[RFC] stack tracer on arm64

Fri Sep 11 13:26:51 PDT 2015

On Fri, 11 Sep 2015 21:38:40 +0900
AKASHI Takahiro <takahiro.akashi at linaro.org> wrote:

> Junseok's bug report[1] about stack tracer on arm64 has exposed additional
> issues to me. I tried to fix them for the last few weeks, and submitted
> several RFC/patches.  But the problems seem to be more complicated than
> I first imagined.
> 
> So, before taking further steps, I'd like you to have time to read
> the following document and give me your thoughts on it.
> 
> Some of my ideas, particularly a function prologue analyzer, are difficult
> to implement, and may have no guarantee to handle all the cases correctly.
> Some may have impact on code size (and extra instructions at runtime).
> I think that we should find out the balance of accuracy/conveniences of
> this tool (stack tracer) and added complexities/open issues.
> 
> -Takahiro AKASHI
> 
> Table of Contents
> =================
> I.  basic flow of stack tracer
> 
> II. issues on the naive implementation

Yes, the stack tracer is currently a naive implementation. I haven't
had time to make it more robust. Maybe you can do it for me :-)

> 
> III.my approach and open issues
> 
> 
> I.  basic flow of stack tracer
> ------------------------------
> Every C function invokes a ftrace hook routine, _mcount or ftrace_caller,
> in its function prologue.
> 
>     step-1.If the current stack pointer indicates that we have a new record
>            of maximum stack usage, then do the followings.
>     step-2.call arch-specific save_stack_trace() to collect a list of functions
>            in current call chains (we name it a stack dump list here.)
>     step-3.For each function in a stack dump list, compare it against
>            every 4bytes of integer on the stack data.
>     step-4.If matched, we recognize the matched location in the stack as
>            a current stack pointer for this function
>            (for example, idxB for func_B:pcB)
>     step-5.calculate a "stack index" for this function as
>                <top address of stack> - <stack pointer>
>            and record the value into dump_stack_index[].
> 
> LOW     |        |
> rspA    |        |
>          |  ... <----------- static/dynamic local variables in func_A
>          |        |
> rbpA    +--------+   func_A (pcA, rbpA, rspA)
>          |  rbpB  |
>     idxB +--------+
>          |  pcB   |
>          |  ... <----------- extra function args to func_A
> rspB    + - - - -+
>          |        |
>          |  ... <----------- static/dynamic local variables in func_B
>          |        |
> rbpB    +--------+   func_B (pcB, rbpB, rspB)
>          |  rbpC  |
>     idxC +--------+
>          |  pcC   |
>          |  ... <----------- extra function args to func_B
> rspC    + - - - -+
>          |        |
>          |  ... <----------- static/dynamic local variables in func_C
>          |        |
> rbpC    +--------+   func_C (pcC, rbpC, rspC)
>          |        |
>          |  ...   |
> top     + - - - -+
> HIGH
> 	* In the figure above, rbp(frame pointer) and rsp(stack
>            pointer) point to respective addresses at the time after
>            a function prologue has been done but before a callee function
>            is called.
> 
> Later on, "cat /sys/kernel/debug/tracing/stack_trace" shows the latest list
> of stack dump with sizes for each function.
>      - stack size for func_B, for example, is calculated as
>             <stack size> = (top - idxB) - (top - idxC)
> 
> 
> II. issues on the naive implementation
> --------------------------------------
> By "naive implementation," I mean how the mainline kernel without any
> modification behaves with ftrace-based stack tracer.
> (Currently, there is no arch-specific code on arm64 regarding stack tracer.)

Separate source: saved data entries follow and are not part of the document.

We ran r2SCAN+D4 on Ga2SeS (R3m) (+1% biaxial strain in the (0001) plane) and found that its volume is 23 Å³ per atom.

We ran DFT (PBEsol) on a sheet of GeSeTe (+0.5% biaxial strain in its plane) (remark: doubtful) and found that its work function is 5.2 eV.

We ran r2SCAN+rVV10 on SiMnSe4 (C2/m) ((100) biaxial strain, ε = -0.5%) and found that its density of states within about 0.2 eV of the Fermi level is 0.122 states/eV per atom, its spin polarisation near the Fermi level is 18.90 %, its largest spin moment on one atom is 3.232 μB, its energy relative to the unstrained cell is 0.423 meV/atom and its mean in-plane stress, positive in tension is -0.712 GPa.

We ran HSE06 hybrid DFT on Cs3RbRhO4 (Cm) (+1.8% shear strain between [010] and [100]) and found that its largest spin moment on one atom is 1.705 μB, its energy relative to the unstrained cell is 0.230 meV/atom and its shear stress is 0.159 GPa.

r²SCAN+rVV10 run on amorphous Si36F8O68 representing fluorosilicate glass (SiOF) with 7 at.% F, reaction Si-F + NH3 → Si-NH2 + HF of one molecule with one Si-F bond, at one 1.58 Å bond picked as typical, with the attacked Si bonded to F at 1.58, O at 1.61, O at 1.61 and O at 1.61 Å, and the leaving F to 1 Si, with the molecule beside it, before it reacts (remark: the glass is a bond-switching model) finished: Bader charge on Si at the site of attack = 3.28 e, q_Bader(leaving F) = -0.86 e, Bader charge on the N atom of the molecule = -1.29 e, q_Bader(transferred H) = 0.46 e
ωB97X-D3(BJ) run on gaseous AlH2Cl⁺, doublet, cation of: chlorodihydridoaluminium finished: vibrational zero-point energy = 0.281 eV
DFT-PBEsol run on Cu2O (Pn-3m), H migration by the interstitial mechanism, path: the lowest for long-range travel, charge +1 (remark: not checked against measurements) finished: ΔP_min, lowest principal value of the transition-state elastic dipole tensor less the orientational average of the ground-state one (P > 0 for expansion) = 0.6 eV, middle eigenvalue of ΔP = P_saddle − ⟨P_ground state⟩, with ⟨ ⟩ the average over orientations (positive for lattice expansion) = 1.3 eV, largest principal value of the saddle-point elastic dipole tensor relative to the orientationally averaged ground-state dipole tensor (positive for lattice expansion) = 1.3 eV
DFT-r2SCAN run on monoclinic HZO (Pc), nitrogen-for-oxygen substitution paired with an oxygen-site vacancy, polar orthorhombic phase, Hf and Zr in alternate (001) planes, charge +3, at a 3-fold site of O, C1 symmetry, atom: the defect's N, with 1 O, 2 Hf and 1 Zr as neighbours finished: ωE (stiffest axis, all other atoms clamped) = 703 cm-1, single-atom vibrational frequency along the axis of intermediate stiffness with all other atoms frozen = 506 cm-1, Einstein-oscillator wavenumber ν̃_E for one atom vibrating along its axis of smallest force constant in an otherwise rigid lattice = 359 cm-1
r²SCAN + T-matrix and Boltzmann transport run on w-aluminum nitride, antimony-for-aluminum substitution, defect charge +2, conc. 1E20 cm-3, w/o free-carrier scattering, directional avg. (remark: this method missed its lab check on dopants that give free carriers) finished: lattice thermal conductivity at 300 K with defect scattering from the mass difference only = 140 W m-1 K-1
LAK on r²SCAN geometries run on Ga-substituted 3C-SiC (F-43m, 1.56% of the Si sublattice, dopant concentration 7.6×10²⁰ cm⁻³), periodic dopants in charge state q = 0, undoped lattice parameters from r2SCAN, w/o SOC (remark: not checked against measurements) finished: εv − εF for the undoped host with a jellium background at matched hole concentration = 0.099 eV
DFT-PBEsol run on wz-GaN with a cation-site Sc concentration of 16.7%, single-domain (0001) epitaxial film, +2% biaxial strain, alloy modeled by one Ga40Sc8N48 SQS (remark: not checked against measurements) finished: e33 = 1.64 C m⁻², e31 = -0.33 C m⁻², e15 = -0.17 C m⁻², e31,f = -0.99 C m⁻²
DFT-r2SCAN run on a-InZnO (In:Zn = 5:1), O atom (bonded to 4 In; 2.84 Å from the defect) at interstitial H (charge +1; as a hydroxyl; nearest metals In at 2.6 Å, In at 2.7 Å, In at 2.7 Å, In at 2.8 Å and In at 3.0 Å) (remark: not checked against measurements; a learned potential made the glass; without the cell's charged background, about 0.2 eV higher per unit of positive charge; with the core hole its sign may differ) finished: initial-state contribution to the O 1s binding energy shift from the average over O atoms in the defect-free film = 0.48 eV, initial-state contribution to the O 1s binding energy shift, referenced to the same atom with no defect present = 0.08 eV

One thing I would do is to make a weak function that implements the
naive solution, and allow archs to enhance the code.

> 
> 1) slurping stack
> 
>     Assume that a given function A was invoked, and it was invoked again in
>     another context, then it called another function B which allocated a large
>     length of local variable on the stack, but it has not modified the variable
>     yet.
>     When stack tracer, in step-3, examines the stack looking for B, then A,
>     we may have a chance to accidentally find a staled, not current, stack
>     frame for A because the old frame might reside on the memory for
>     the variable which has not been overwritten.
> 
>      a. The stack_trace output may have staled entries.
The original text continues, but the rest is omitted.